EXERCISE | The lines from the start of the records through the one containing "We ran PET-OMat-S" are to be restated word for word; please include both ends.

DATA |
When Sn$_4$PbS$_2$Se$_3$ [#44] (pressure: 3 GPa) is calculated with PET-OMat-S (machine-learned potential) (remark: without LO-TO splitting), the top optical phonon is 197 cm⁻¹.
When Cu$_2$CdSnTe$_4$ [#121] (+0.8% axial strain in the [001] direction) is calculated with r2SCAN (remark: without LO-TO splitting), the top optical phonon is 186 cm⁻¹. As measured, unstrained Cu2CdSnTe4 (I-42m) has a highest zone-centre phonon of 196 cm⁻¹ (powder, Raman).
When ScPS [#129] (with the lattice vectors of ScAsS) is calculated with HSE06 (remark: without LO-TO splitting), the top optical phonon is 278 cm⁻¹.
When CrB-type YSi is calculated with HISS (remark: without LO-TO splitting), the top optical phonon is 357 cm⁻¹.
When LaRhTe [#216] is calculated with r2SCAN (remark: without LO-TO splitting), the top optical phonon is 152 cm⁻¹.
We ran PBEsol on ordered AcLuTe$_{2.5}$S$_{0.5}$ [#8] (remark: without LO-TO splitting) and found that its top optical phonon is 214 cm⁻¹.
We ran PBEsol on ordered AlAs$_{0.2}$Sb$_{0.8}$ [#160] (pressure: 0.5 GPa) (remark: without LO-TO splitting) and found that its top optical phonon is 356 cm⁻¹.
When VN2F4 [P-1] is calculated with vdW-DF2 (remark: without LO-TO splitting), the top optical phonon is 2415 cm⁻¹.
When VRu$_2$Si [#123] is calculated with r2SCAN (remark: without LO-TO splitting), the top optical phonon is 402 cm⁻¹.
When Sn$_2$Si$_3$C$_3$ [#6] ((100)-plane biaxial strain: -0.5%) is calculated with PET-MAD-S 1.6 (machine-learned potential) (remark: without LO-TO splitting), the top optical phonon is 1073 cm⁻¹.
We ran PET-OMAD-S (machine-learned potential) on B19 VPt [Pmma] (remark: without LO-TO splitting) and found that its top optical phonon is 265 cm⁻¹.
We ran PET-OMat-S (machine-learned potential) on BaRu$_2$C$_2$ [#139] (remark: without LO-TO splitting) and found that its top optical phonon is 512 cm⁻¹.
When SnBr$_2$I$_2$ [#15] (pressure: 3 GPa) is calculated with rVV10 (remark: without LO-TO splitting), the top optical phonon is 244 cm⁻¹.
We ran HSEsol on MgPd$_2$In$_3$ [#191] (remark: without LO-TO splitting) and found that its top optical phonon is 252 cm⁻¹.
When NbAs [#109] (+2.4% (100) biaxial strain, out-of-plane dimension fixed) is calculated with PET-MAD-S 1.6 (machine-learned potential) (remark: without LO-TO splitting), the top optical phonon is 251 cm⁻¹. When unstrained NbAs (non-centrosymmetric body-centred tetragonal (NbAs type), I41md) is measured, the highest zone-centre phonon is 268.2 cm⁻¹ (single crystal, 300 K, polarized micro-Raman).
When AlAgZn [#187] (with the lattice vectors of MgAgZn) is calculated with r2SCAN (remark: without LO-TO splitting), the top optical phonon is 176 cm⁻¹.
We ran r²SCAN+D3(BJ) on ordered Cs$_{0.25}$K$_{0.75}$H [#139] (remark: without LO-TO splitting) and found that its top optical phonon is 723 cm⁻¹.
When fergusonite LuNbO$_4$ ((001)-plane biaxial strain: +1%) is calculated with HSE06 (remark: without LO-TO splitting), the top optical phonon is 826 cm⁻¹.
When AgCd2InS4 [I-42m] (-1.5% biaxial strain in the (001) plane) is calculated with LDA (remark: without LO-TO splitting), the top optical phonon is 321 cm⁻¹.
When Rb$_2$ZrCl$_6$ [#148] is calculated with r²SCAN+D3(BJ) (remark: without LO-TO splitting), the top optical phonon is 334 cm⁻¹.
When ordered Hg$_{0.5}$Zn$_{0.5}$Se [#160] is calculated with PBEsol (remark: without LO-TO splitting), the top optical phonon is 221 cm⁻¹.
We ran HSE06 on ScPtNi$_2$ [#123] (pressure: 10 GPa) (remark: without LO-TO splitting) and found that its top optical phonon is 294 cm⁻¹.
When Lu$_3$ScC$_2$F$_4$ [#8] is calculated with PBEsol (remark: without LO-TO splitting), the top optical phonon is 631 cm⁻¹.
We ran r2SCAN on Bi$_2$O$_2$Te [#139] (remark: without LO-TO splitting) and found that its top optical phonon is 392 cm⁻¹.
When SnSb$_2$Te$_4$ [#166] (-1% axial strain in the [1-100] direction) is calculated with rVV10 (remark: without LO-TO splitting), the top optical phonon is 154 cm⁻¹. Experimentally, unstrained SnSb2Te4 (R-3m) has a highest zone-centre phonon of 160.9 cm⁻¹ (Raman scattering).
When ordered Na$_{0.5}$Li$_{0.5}$InSe$_2$ [#82] is calculated with PBEsol (remark: without LO-TO splitting), the top optical phonon is 291 cm⁻¹.
We ran PET-OMAD-S (machine-learned potential) on LiYRhSb [#216] (remark: without LO-TO splitting) and found that its top optical phonon is 335 cm⁻¹.
When spinel Si$_3$N$_4$ ((111)-plane biaxial strain: +3%) is calculated with non-SCC DFTB (tight binding) (remark: without LO-TO splitting), the top optical phonon is 751 cm⁻¹. When unstrained Si3N4 (P63/m) is measured, the highest zone-centre phonon is 1047 cm⁻¹ (Raman).
We ran r2SCAN on InAl3P2Sb2 [R3m] (+1% biaxial strain in the (0001) plane) (remark: without LO-TO splitting) and found that its top optical phonon is 431 cm⁻¹.
When Nb [#70] ((010)-plane biaxial strain: -0.75%) is calculated with HSE06 (remark: without LO-TO splitting), the top optical phonon is 229 cm⁻¹.
When Mo4GeSn3 [P-43m] is calculated with r2SCAN (remark: without LO-TO splitting), the top optical phonon is 238 cm⁻¹.
We ran PBEsol on MgZr$_2$Al [#123] (remark: without LO-TO splitting) and found that its top optical phonon is 316 cm⁻¹.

WRITTEN RESPONSE |
When Sn$_4$PbS$_2$Se$_3$ [#44] (pressure: 3 GPa) is calculated with PET-OMat-S (machine-learned potential) (remark: without LO-TO splitting), the top optical phonon is 197 cm⁻¹.
When Cu$_2$CdSnTe$_4$ [#121] (+0.8% axial strain in the [001] direction) is calculated with r2SCAN (remark: without LO-TO splitting), the top optical phonon is 186 cm⁻¹. As measured, unstrained Cu2CdSnTe4 (I-42m) has a highest zone-centre phonon of 196 cm⁻¹ (powder, Raman).
When ScPS [#129] (with the lattice vectors of ScAsS) is calculated with HSE06 (remark: without LO-TO splitting), the top optical phonon is 278 cm⁻¹.
When CrB-type YSi is calculated with HISS (remark: without LO-TO splitting), the top optical phonon is 357 cm⁻¹.
When LaRhTe [#216] is calculated with r2SCAN (remark: without LO-TO splitting), the top optical phonon is 152 cm⁻¹.
We ran PBEsol on ordered AcLuTe$_{2.5}$S$_{0.5}$ [#8] (remark: without LO-TO splitting) and found that its top optical phonon is 214 cm⁻¹.
We ran PBEsol on ordered AlAs$_{0.2}$Sb$_{0.8}$ [#160] (pressure: 0.5 GPa) (remark: without LO-TO splitting) and found that its top optical phonon is 356 cm⁻¹.
When VN2F4 [P-1] is calculated with vdW-DF2 (remark: without LO-TO splitting), the top optical phonon is 2415 cm⁻¹.
When VRu$_2$Si [#123] is calculated with r2SCAN (remark: without LO-TO splitting), the top optical phonon is 402 cm⁻¹.
When Sn$_2$Si$_3$C$_3$ [#6] ((100)-plane biaxial strain: -0.5%) is calculated with PET-MAD-S 1.6 (machine-learned potential) (remark: without LO-TO splitting), the top optical phonon is 1073 cm⁻¹.
We ran PET-OMAD-S (machine-learned potential) on B19 VPt [Pmma] (remark: without LO-TO splitting) and found that its top optical phonon is 265 cm⁻¹.
We ran PET-OMat-S (machine-learned potential) on BaRu$_2$C$_2$ [#139] (remark: without LO-TO splitting) and found that its top optical phonon is 512 cm⁻¹.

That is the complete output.